STUDY TEXT START
How Old Is My Most Authentic Self?

A few days ago, I was half-listening to NPR’s Morning Edition as I drove to the train station to go to work… well, actually, I guess I was only one-third listening to it, as I was aware that they were interviewing some author but I couldn’t tell you his name or the title of his book, or really anything at all about the interview itself. Except for one idea that for some reason jumped up and grabbed me by the arm.

This mysterious, anonymous author said something about his belief that everyone has an internal age, a time in their life when they are their “most authentic self.” I remember him saying his own clock was set somewhere between 47 and 53 years old. Now, I don’t know what he was actually getting at because of that “only one-third listening” thing. And it’s kind of a confusing concept anyway. Does he mean that we have an actual chronological age at which our inherent personality traits and maturity levels “catch up” with the calendar and with society’s expectations of how a person that age is supposed to feel and act? Or does he mean we’re mentally stuck at a certain age regardless of our calendar age? Are those definitions really just the same thing and I’m parsing this too much? Probably.

In any event, I was thinking about this internal clock/authentic self thing over the weekend, wondering what it means and, of course, what my own internal clock might be set for. I know of at least one reader of this blog who would say that I’ve been going on 50-something for decades now (he’s told me so a number of times), and my mother has long maintained I was a 35 years old by the time I was seven. I understand why people say things like that. It’s because I tend to be overly serious, and I often express a fairly sour view of the world for a (relatively) young man. But honestly, I don’t see myself as psychologically middle-aged, in spite of what my hair- and waistlines are telling me. I don’t think my “authentic self” is 50 years old, or even 35. I’d say the real me is somewhere between 15 and 25.

I’m not speaking from nostalgia for bygone innocence or looking at my youth through rose-tinted glasses and thinking I was happier then than now, because I haven’t forgotten that I went through some rough times during that decade. But that was the period when my tastes and interests pretty well solidified (they’ve not changed a whole lot since then), and it was when I had the clearest idea of what I wanted to do with my life and who I wanted to be. My ambitions were the most coherent they’ve ever been (which probably isn’t saying much, but hey, everything’s relative), and I hadn’t yet begun to feel diminished through age and compromise and obligation. If that’s not the definition of authentic self, then I really don’t know what it is.
STUDY TEXT END
According to the blog post about the "most authentic self," what radio program was the writer half-listening to on the drive to the train station?
DATA FOR ANALYSIS START
compound & symmetry & system & theory & remark & result \\
\hline
Ag with O in solid solution (900 K) & - & - & ML-r2SCAN & - & segregation free energy at grain boundaries (ΔF_seg) -0.32 eV \\
BaTa2TlCd2O9 & P1 & - & ML-HSE06 & - & estimated electronic band gap 1.81 eV \\
GaAs1−xSbx (x = 0.75)/AlAs1−xSbx (x = 0.5625) heterojunction (substrate: GaSb(001)) & - & - & ML-HSE06 with spin–orbit coupling & this method failed a lab check & valence band offset (first layer relative to the second layer) 0.54 eV \\
lithium metasilicate (Li2SiO3) & Cmc21 & (100) face & ML-r2SCAN & - & IP 6.26 eV \\
Al0.0625Ga0.9375As0.75P0.25/In0.1875Ga0.8125As0.625Sb0.375 on GaAs(110) & - & - & ML-HSE06 with spin–orbit coupling & this method failed a lab check & valence band offset (first layer relative to the second layer) -0.78 eV \\
LiScSi2O6 & P-1 & - & ML-HSE06 & - & high-frequency dielectric constant 2.86 \\
Ba7Sc3Te9P2Au5 & P21 & - & ML-HSE06 & - & estimated electronic band gap 1.27 eV \\
Ba2Ag3In4Ga & P-4m2 & - & ML-r2SCAN & - & K0 48.6 GPa \\
CaLaBi & I4/mmm & - & ML-r2SCAN+rVV10 & - & estimated electronic band gap 0.00 eV \\
Sr6Zn2YO9 (2-1-14) & P-31m & - & ML-r2SCAN+rVV10 & - & surface energy 0.76 J/m^2 \\
BiCoMn2O6 & Pc & at 300 kelvin & ML-r2SCAN+U & - & lattice thermal conductivity without isotope scattering 2.72 W m-1 K-1 \\
Fe3Pt4Ga & P4/mmm & (102) surface & ML-r2SCAN & - & surface energy 1.81 J/m^2 \\
CaZrBi2 & R-3m & - & ML-r2SCAN+rVV10 & - & plasma energy ħω_p 2.55 eV \\
La4Rh3 on 6H-SiC(000-1) & - & - & ML-r2SCAN with HSE06 band edges & this method failed a lab check & n-type barrier height 1.66 eV \\
Ba6BiSc(BO3)6 & R-3 & - & ML-r2SCAN & - & isotope-pure κph at T = 300 K, averaged over directions (BTE, r2SCAN) 1.39 W m-1 K-1 \\
ML GaTe in contact with Ta(111) & - & - & ML-r2SCAN+rVV10 with HSE06 band edges & this method failed a lab check & n-type barrier height 1.22 eV \\
RbK2Ag3Sb2 & R-3m & (10-17) surface & ML-r2SCAN+rVV10 & - & surface energy 0.47 J/m^2 \\
BaBiO3(10-1)/CuGaS2(110) & - & - & ML-r2SCAN+rVV10 & this method failed a lab check & ideal work of separation 1.17 J/m^2 \\
Fe(110)/Dy2O3(110) & - & - & ML-r2SCAN+rVV10 & this method failed a lab check & ideal work of separation 1.50 J/m^2 \\
amorphous 56.2K2O·43.8WO3 & - & - & ML-r2SCAN+rVV10 & a learned potential made the glass & elastic modulus 26.3 GPa \\
Si4Ni10AgAu & Pmma & - & ML-r2SCAN & - & plasma energy ħω_p 3.16 eV \\
KNa2CrO4 & I-42m & - & ML-r2SCAN+U & - & effective mass (holes) 8.9 mₑ \\
BaF2 & Pnma & O on F's site & ML-r2SCAN with HSE06 band edges & further charges may be stable & trap level Et − Ev (+1/0) 1.84 eV \\
SrAl2Se4 & I422 & - & ML-HSE06 & - & high-frequency dielectric constant 4.93 \\
PtHfO4 & Imma & interstitial O & ML-HSE06 & further charges may be stable & trap level Et − Ev (+1/0) 0.57 eV \\
C10H4Cl4N2O2 & C2/c & - & ML-HSE06, on the structure from r2SCAN+rVV10 & - & high-frequency dielectric constant (HSE06) 3.09 \\
crystalline Hf3Rh/amorphous Al2O3 & - & - & ML-r2SCAN & a learned potential made the glass; this method failed a lab check & WF_eff 3.68 eV \\
Al(001) on TiO2-ended SrTiO3(001) & - & - & ML-r2SCAN+rVV10 with HSE06 band edges & - & n-type barrier height 0.05 eV \\
ZrNi4Pt & F-43m & - & ML-r2SCAN+rVV10 & - & estimated electronic band gap 0.00 eV \\
Co3H & P63/mmc & - & ML-r2SCAN & - & K0 222 GPa \\
K5InSe4 & Pmn21 & - & ML-r2SCAN+rVV10 & - & effective mass (holes) 4.2 mₑ \\
film of YB12 on InAlAs2(001) & - & - & ML-r2SCAN with HSE06 band edges & this method failed a lab check & n-type barrier height 0.42 eV \\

Estimates, from a fitted model

# ML-estimated band gap energy [electronvolts]; ML-estimated rigidity [GPa]; ML-estimated melting temperature T_m [kelvin]; ML-estimated total thermal conductivity [W/(m K)]; ML-estimated volume per atom [Å³]
Pd0.1Se0.9 is 1.43 10 580 1.98 25.8
hafnium iron tungsten chloride HfFeWCl12 is 2.32 8.0 580 1.01 25.8
Sr3Bi1.06N0.582C0.388O0.05 is 0.70 30 1600 1.03 29.5
MgGeP2 is 2.08 33 1300 21.5 21.9
Ge0.2Sn0.8ZnCu2S4 [I-4] is 1.58 31 1300 3.88 19.74
K2PdICl3 is 1.61 7.5 740 0.99 32.0
ZnGeSbP is 1.17 37 940 6.1 23.7
H2AuF3SeNCl3 is 2.53 5.3 340 0.67 17.55
ZnTe0.94Se0.06O3 is 3.89 24 1100 1.42 14.47
indium rhodium sulfide In0.402Rh0.268S2 is 1.81 23 980 2.45 21.4
K3DyP2O8 is 7.35 30 1600 1.66 14.68
zinc barium fluoride Zn0.25Ba0.75F2 is 8.16 28 1300 1.64 16.27
Ce12La3B8N25 is 3.18 66 2100 3.75 13.66
potassium lithium nitride K0.75Li2.25N [P6/mmm, no. 191] is 1.72 19 930 4.02 15.76
Na2Hg3(GeO4)2 is 2.95 22 1000 1.77 14.45
SrLa2Zr0.5Ti2.5O10 is 3.51 72 1900 1.36 12.77
Ca3Nd0.96Er0.04Mn2O8 is 1.86 72 2000 2.01 12.14
Gd0.25Pr0.75VO4 is 3.35 42 1900 4.69 14.37
FeH3C4I2N2 is 2.42 8 630 2.42 17.67
scandium rubidium thallium telluride ScRb0.25Tl0.75Te2 is 0.70 20 1400 0.81 31.6
Mg2Hg5O7 is 2.46 25 1100 3.23 14.39
Sr3As3N7 is 3.23 48 1400 4.38 15.20
Y0.25CuGeSN0.75Cl0.04 is 1.72 41 1200 2.45 16.64
Mo0.69W0.31S1.1Se0.9 is 1.78 38 1500 32.0 18.84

| compound | space group | functional | remark | result |
|---|---|---|---|---|
| amorphous Be0.6Ge0.4O1.2N0.13 on GaN | - | ML-r2SCAN with hybrid band edges | a learned potential made the glass; this method failed a lab check | conduction band discontinuity (barrier for electrons) 1.7 eV |
| LiNbZn6Ge2Ru3 | Fm-3m | ML-DFT-r2SCAN | - | plasma frequency 3.4 eV |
Q: What does ML-r2SCAN give for (P,Sm)O_x-inserted amorphous SiO2/HfO2 (inserted cations: 75% P, 25% Sm) (remark: a learned potential made the glass; this method failed a lab check; the HfO2 is largely crystalline)?
A: The threshold voltage shift is -0.457 V.

Task: estimate the ML-r2SCAN result for amorphous Ta25Sn9Se31S35 (remark: a learned potential made the glass).
Answer: total dielectric constant (electronic + ionic) 18.2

# Predictions of a model fitted to DFT for materials that may not exist (not simulated directly)

[ML-r²SCAN] TaTi7N8 in #225: room-temperature resistivity = 23 μΩ·cm
[ML-r²SCAN] LiZnPd5Rh31(110) surface in #221: work function φ = 4.7 eV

Output of a DFT surrogate for possibly hypothetical materials

formula	symmetry	case	functional	remark	formation energy with the Fermi level at midgap [eV]
AgCuHgSiS4	I-4	substitutional manganese impurity at the copper site (Mn(Cu)), optimal growth conditions for forming the defect	ML-r2SCAN with HSE06 band edges	further charges may be stable	0.07
Ba3Y3Mg2Zn2F23	P-31c	vacant barium site (Va(Ba)), optimal growth conditions for forming the defect	ML-r2SCAN with HSE06 band edges	further charges may be stable	-1.03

# Values estimated by a neural network for real and hypothetical materials (not first-principles results)

[ML-r2SCAN+rVV10] La₃InSn₃ (No. 2): bulk modulus B_0 = 58 GPa
[ML-HSE06 with spin–orbit coupling] In0.75Ga0.25As0.875Sb0.125/In0.4375Al0.5625As0.625P0.375 on InP(110) (remark: this method failed a lab check): band offset CBM(In₀.₄₃₇₅Al₀.₅₆₂₅As₀.₆₂₅P₀.₃₇₅) − CBM(In₀.₇₅Ga₀.₂₅As₀.₈₇₅Sb₀.₁₂₅) = 0.69 eV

Estimates, from a fitted model

# ML-estimated modulus of compression [GPa]; ML-estimated formation enthalpy [eV/atom]; ML-estimated highest zone-center phonon frequency [meV]
Cd2OsSe6 | 55 -0.36 31.6
Cd0.8Be0.2Se | 59 -0.72 57.8
hexagonal Sr6Er2Ti4O17 (space group P6_3/mmc) | 139 -3.51 99.6
AuCrSe2 | 62 -0.48 37.1
Sr2CoCu2Bi2O8 | 73 -1.69 78.6
Fe0.71Mn0.29 | 136 -0.01 38.4
Y4FeBRu4O17 | 180 -2.47 114
monoclinic Zn(FeF4)F (space group C2/c) | 62 -2.56 78.9
Li2As3O13 | 29.3 -0.98 126
EuZn5P4 | 69 -0.63 38.0
LaCu2As2 | 85 -0.74 25.8
LiLaSnAu (space group F-43m) | 68 -0.75 32.9
FeRhNi | 191 -0.12 31.7
PrSi12Ru4 | 170 -0.48 58.7
RbNa3GaH7 | 20.1 -0.25 200
Rb6YB3O9 | 44.1 -2.55 158
SrAs5F27 | 11.7 -2.41 98.3
Ca0.11Mn2Tl1.89O7 | 204 -1.50 86.4
Ti0.96Co0.04S2 | 46.7 -1.42 46.4
BaTl2O4 | 111 -1.50 70.0
Ru4As3 | 193 -0.26 39.2
YbRh2Ge2 | 138 -0.87 35.8
Ta2GeO6 | 142 -2.68 113
EuTi2AsO8 | 139 -2.89 117
V0.9Ho0.1 | 133 -0.01 39.4
LiGa3Se5 | 38.1 -0.90 45.0
Ca0.2Fe0.8O | 136 -1.83 70.8
TaAlZn2O6 | 185 -2.68 103
La1.98Nd0.02Zr2O7 | 167 -3.88 92.5
Al2V0.935O4.408F1.7H0.3 | 109 -3.12 161
HoS3 | 57 -1.54 59.6
MnClO | 32.3 -1.70 88.5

# Values estimated by a neural network for real and hypothetical materials (not calculations)

ML-r2SCAN meta-GGA gives the Ni-Pd-Cu compound NiPdCu₂ (space group P4/mmm) a width of the hyperbolic region of 0.00 eV.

Estimates, from a fitted model

compound | ML-estimated nanoindentation hardness [GPa]
Co2MoP4 | 10.1
MnAlPd₂ | 2.98
Al₄Ga₃Te₆Au₃ | 1.96
TiNb₂ | 2.69
Cu3S4 | 2.07
TbGa4 | 3.22
K5TeI9 | 0.58
P4/nmm Mo2As | 6.9
EuRh₆ | 2.54
AgFeAs | 1.99
Ti0.71V2.29 | 4.13
ReBrO3 | 2.23
HfTiNbVIr | 6.0
Amm2 W3Rh5 | 8.2
NiSbRh | 2.62
Ir₀.₇₇Re₀.₂₃ | 5.4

crystal  space group  case  functional  remark  result
In0.9375Ga0.0625As0.9375Sb0.0625/In0.5Ga0.5Sb on GaAs(001)  -  -  ML-HSE06+SOC  this method failed a lab check  electron barrier from In0.9375Ga0.0625As0.9375Sb0.0625 into In0.5Ga0.5Sb 0.51 eV
Nb2TiB6  R-3m, #166  -  ML-DFT (r2SCAN)  -  average linear thermal expansivity at T = 300 K 5.6 ×10⁻⁶ K⁻¹
BaYMn2CrCu3O11  P4mm  -  ML-r2SCAN+U  -  predicted bandgap 0.00 eV
AlNbB  P-62m, #189  -  ML-DFT (r2SCAN)  without LO-TO splitting  highest Γ-point phonon frequency 663 cm⁻¹
WSc6O12  R-3, #148  hydrogen interstitial (H_i)  ML-DD-RSH-CAM  further charges may be stable  (+1/0) CTL above the VBM 4.38 eV
Cr2NbV3P6O24  P1, #1  -  ML-r2SCAN+U and HSE06  -  electronic part of the relative permittivity (εel) 3.28
amorphous As86Ti8Li6 oxide  -  -  an ML model of a learned potential  -  mass density (ρ) 3.57 g/cm³
silicon lithium calcium oxide glass (Li/(Si+Li+Ca) = 0.28, Ca/(Si+Li+Ca) = 0.22)  -  -  ML-r2SCAN with HSE06's shift  a learned potential made the glass; this method failed a lab check  predicted Tauc band gap 6.44 eV
In0.0625Al0.1875Ga0.75As/In0.25Al0.75As0.5Sb0.5 heterostructure, (001) orientation, at the in-plane lattice constant of GaSb  -  -  ML-HSE06+SOC  this method failed a lab check  hole barrier from In0.0625Al0.1875Ga0.75As into In0.25Al0.75As0.5Sb0.5 0.18 eV
SiAlON glass (24.2 at.% Si, 11.9 at.% Al, 59.5 at.% O and 4.5 at.% N)  -  -  ML-DFT (r2SCAN)  a learned potential made the glass  ΔEf -2.80 eV atom⁻¹
HgAg2Sm6  P4/nbm, #125  -  ML-DFT (r2SCAN)  -  shear modulus 19.1 GPa
ScInCoO4(001) slab  P2/m, #10  -  ML-DFT (r2SCAN)  -  IP 5.15 eV
hafnium tantalum aluminum oxide glass (Ta/(Hf+Ta+Al) = 0.32, Al/(Hf+Ta+Al) = 0.08)  -  -  ML-r2SCAN with HSE06's shift  a learned potential made the glass; this method failed a lab check  predicted Tauc band gap 4.94 eV
Sb  I41/amd  dilute Si solute  ML-DFT (r2SCAN)  -  solution energy relative to the elemental solute 0.64 eV
Y7SbP5  Cmcm  -  ML-r2SCAN+rVV10  -  unscreened plasma frequency 2.16 eV
SmZn2RuB2  Cmmm  (221) surface  ML-DFT (r2SCAN)  -  E_surf 1.62 J/m²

ML-r2SCAN predicts that CoCu4Si (space group C2/m) has a bulk elastic modulus of 172 GPa.
ML-r2SCAN+rVV10 predicts that Rb2MgAt4 (space group I4/mmm) has a formation energy of -1.25 eV/atom.
ML-r2SCAN predicts that a dilute Au solute in Ru (space group P63/mmc) has a ΔH_sol (elemental solute reference) of 1.45 eV.
ML-r2SCAN with HSE06's shift predicts that amorphous Hf77Zr16Ti7 oxide (remark: a learned potential made the glass; this method failed a lab check) has an estimated Tauc band gap of 4.55 eV.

Predictions of a model fitted to DFT for real and hypothetical materials (not simulated directly):

| Formula | Symmetry | System | Method | Remark | Result |
|---|---|---|---|---|---|
| rhombohedral Mg2SCl2 | R-3m, no. 166 | - | ML-r2SCAN+rVV10 | - | electron effective mass 0.6 m_e |
| amorphous La0.57Te0.34Al0.09O1.67 | - | - | ML-r2SCAN with HSE06's shift | a learned potential made the glass; this method failed a lab check | estimated Tauc optical gap 3.9 eV |
| Tb2Se3 | Pnma | Mg on Tb's site | ML-r2SCAN with HSE06 band edges | further charges may be stable; 4f levels left out | ε(+/0) − Ev 0.1 eV |
| amorphous S0.6Ga0.18Ge0.12Si0.1 | - | - | ML-r2SCAN+rVV10 | a learned potential made the glass | Young modulus 28 GPa |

Estimates from a network trained on simulations (not calculations):

crystal, space group, theory, E_form [eV per atom]
Rb2AgInF6, #225, ML-r2SCAN+D4, -2.62
BiNiO2F, #8, ML-r2SCAN+rVV10, -1.60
The ML-estimated band gap of HfS1.9Te0.1 is on the order of 1.71 electron-volts.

# Surrogate-model predictions for materials that may not exist

magnesium carbonate (space group P2_1/c), neutral oxygen monovacancy (V_O), O-rich / ML-DFT-r2SCAN / formation energy before relaxation: 5.9 eV
cerium iridium selenide (Ce3Ir4Se) (space group I4/mcm) / ML-DFT-r2SCAN / saturation magnetic polarisation J_s: 0.076 T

Estimates, from a fitted model

For each compound: ML-estimated bulk modulus B [GPa]; ML-estimated volume per atom [Å^3]; ML-estimated enthalpy of formation [eV/atom]
MnPbS4 42.9 21.7 -0.51
Ti$_6$O$_5$ 198 10.81 -2.63
FeB$_{3.85}$C$_{0.15}$ 243 7.34 -0.18
Hf$_{1.71}$Ni$_2$Sb$_{1.29}$ 147 16.60 -0.65
Rb$_4$MnBr$_6$ 15.6 36.3 -1.85
V0.86Nb0.14O2F 26.1 13.26 -2.56
RbInO$_2$ 97 15.44 -1.82
Zn$_2$NdO$_4$ 143 12.74 -2.50
FePd$_{2.1}$Au$_{0.9}$ 170 14.66 -0.15
Fe$_3$B$_4$Sb$_2$Br$_4$O$_{10}$ 39.5 16.27 -1.76
Sr$_2$Bi$_2$S$_3$O$_2$ 47.0 22.8 -1.65
Te$_2$Pb$_2$O$_7$ 79 14.23 -1.25
K$_2$MgC$_{1.6}$N$_{0.4}$O$_6$ 47.4 13.14 -2.00
Rb$_{0.2}$Na$_{0.8}$YSe$_2$ 40.2 26.5 -1.94
Li$_{0.92}$Y$_{0.08}$ (#229) 13.7 23.0 -0.01
Pt$_4$Fe$_2$O 223 13.63 -0.46
TmMgSb (P-62m) 60 24.9 -0.76
MnGe2 93 15.04 -0.07
SrBiS$_2$Cl 41.7 26.4 -1.48
CsAs3 12.2 36.0 -0.32
Ni$_2$Mo$_3$Br 127 15.72 -0.18
Y$_{0.05}$Sb$_{1.95}$Se$_3$ 31.0 27.2 -0.30
Ca$_3$Tb$_4$Ru$_2$O$_{13}$ 147 12.80 -3.03
RuIn2 127 18.75 -0.15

Q: What does ML-r²SCAN shifted to the HSE06 gap give for Mg1 S8 Sb2 Te1 (space group #148)?
A: The direct absorption coefficient at 589 nm is 14.5 per μm.

Q: What does ML-HSEsol give for Al1 Be1 Sb1 Te1 (space group #31)?
A: The bandgap calculated with spin–orbit coupling (SOC) is 1.70 eV.

Q: What does ML-r2SCAN give for Ge1 Nb1 Pt1 Rh1 (space group #47)?
A: The product of bulk resistivity and mean free path (ρ$_{0λ}$) along the optimal axis is 9.8 ×10⁻¹⁶ Ω m².

Q: What does ML-r²SCAN+rVV10 give for Pt1 Se2 (space group #166)?
A: The vib. free energy (200 K) is 7.4 meV atom⁻¹.

Task: estimate the ML-r²SCAN+rVV10 result for As3 Bi6 Se1 Te2 (space group #12).
Answer: ε$_{1}$ at 633 nm -9.4

Q: What does ML-r²SCAN shifted to the HSE06 gap with spin–orbit coupling give for LiBi2Cl7 (space group P-1)?
A: The E$_{onset}$ (direct absorption, α = 10/μm) is 3.62 eV.

Q: What does ML-r2SCAN give for Pd1 Y1 Zn4 (space group #216)?
A: The solar absorptance of an opaque sample is 41.8 %.

Task: estimate the ML-r2SCAN result for Cl6 Cs2 Cu1 Mn1 (space group #12).
Answer: energy change from FM to the most stable non-FM ordering -5 meV per magnetic atom

Q: What does ML-r²SCAN+rVV10 give for Be3MgS4 (space group I-42m)?
A: The stiffness coefficient c$_{33}$ is 123 GPa.

Task: estimate the ML-r²SCAN+rVV10 and r²SCAN result for Ca2MgTe3 (space group Immm).
Answer: m$_{pol}$ (holes) 0.68 m₀

Task: estimate the ML-r2SCAN result for Ca1 Co1 O3 (space group #221).
Answer: abs(P(E$_{F}$)) 63.4 %

Task: estimate the ML-r2SCAN result for Ba6 O8 Zr1 (space group #225) (calculated at 300 K).
Answer: κ$_{ph}$ 1.79 W/m·K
DATA FOR ANALYSIS END
--- ANSWER TO THIS EXERCISE ---
NPR's Morning Edition